The IMF said today it will need more resources to fight Europe’s debt crisis if market conditions worsen. The S&P 500 has rallied this week as the Federal Reserve and five other central banks lowered the cost of dollar funding and China cut the proportion that banks need to hold as reserve capital.
Equity futures rose earlier following a report that as much as 200 billion euros ($270 billion) of national central bank loans may be channeled through the IMF. Germany and France are pushing for closer economic ties among euro-area nations and tougher enforcement of budget rules to counter the region’s debt crisis.
Financial stocks posted the largest gains out of 10 groups in the S&P 500, climbing 2.1 percent. JPMorgan surged 7.9 percent, the biggest rise in the Dow, to $32.87, while Morgan Stanley (MS) rallied 7.1 percent to $15.54.
Investors purchased corporations most tied to the economy, as industrial and energy companies advanced while utility stocks dropped 0.7 percent. Alcoa Inc. (AA) added 1.1 percent to $9.92 and General Electric Co. (GE) rose 1.9 percent to $16.21.
Thailand Flood
Western Digital jumped 8 percent to $31.58. The disk-drive maker raised its quarterly revenue forecast after sales rebounded from a flood in Thailand that devastated factories and constrained supplies.
Elsewhere, Zynga Inc. is seeking to raise as much as $1 billion in the biggest initial public offering by a U.S. Internet company since Google Inc. The company is offering 100 million shares for $8.50 to $10 apiece, according to a regulatory filing today. The high end of the range would value San Francisco-based Zynga, the biggest developer of games for Facebook Inc., at $7 billion.

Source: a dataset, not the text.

| Crystal | Symmetry | Method | Result |
|---|---|---|---|
| CoPt2Zn | I-4m2 | ML-r2SCAN | modulus of elasticity in tension 197 GPa |
| SrAgTeF | P4/nmm | ML-r2SCAN | elastic stiffness constant C11 96 GPa |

Binky Chadha, the chief U.S. equity strategist at Deutsche Bank AG, reduced his 2012 year-end estimate for the Standard & Poor’s 500 Index by 10 percent to 1,500. Chadha had previously estimated the benchmark equity index would rally to 1,675 next year. He maintained his projection that earnings by companies in the S&P 500 will climb to $106 a share next year.
“A continuation of the euro crisis combined with concerns about U.S. fiscal drag will keep equities in a volatile range,” New York-based Chadha wrote in a note dated today. “We target 1,500 for the S&P 500 by end 2012 on the view that healthy corporate fundamentals, cheap valuations, dividend growth and a strong demand-supply balance will trump concerns about the risks.”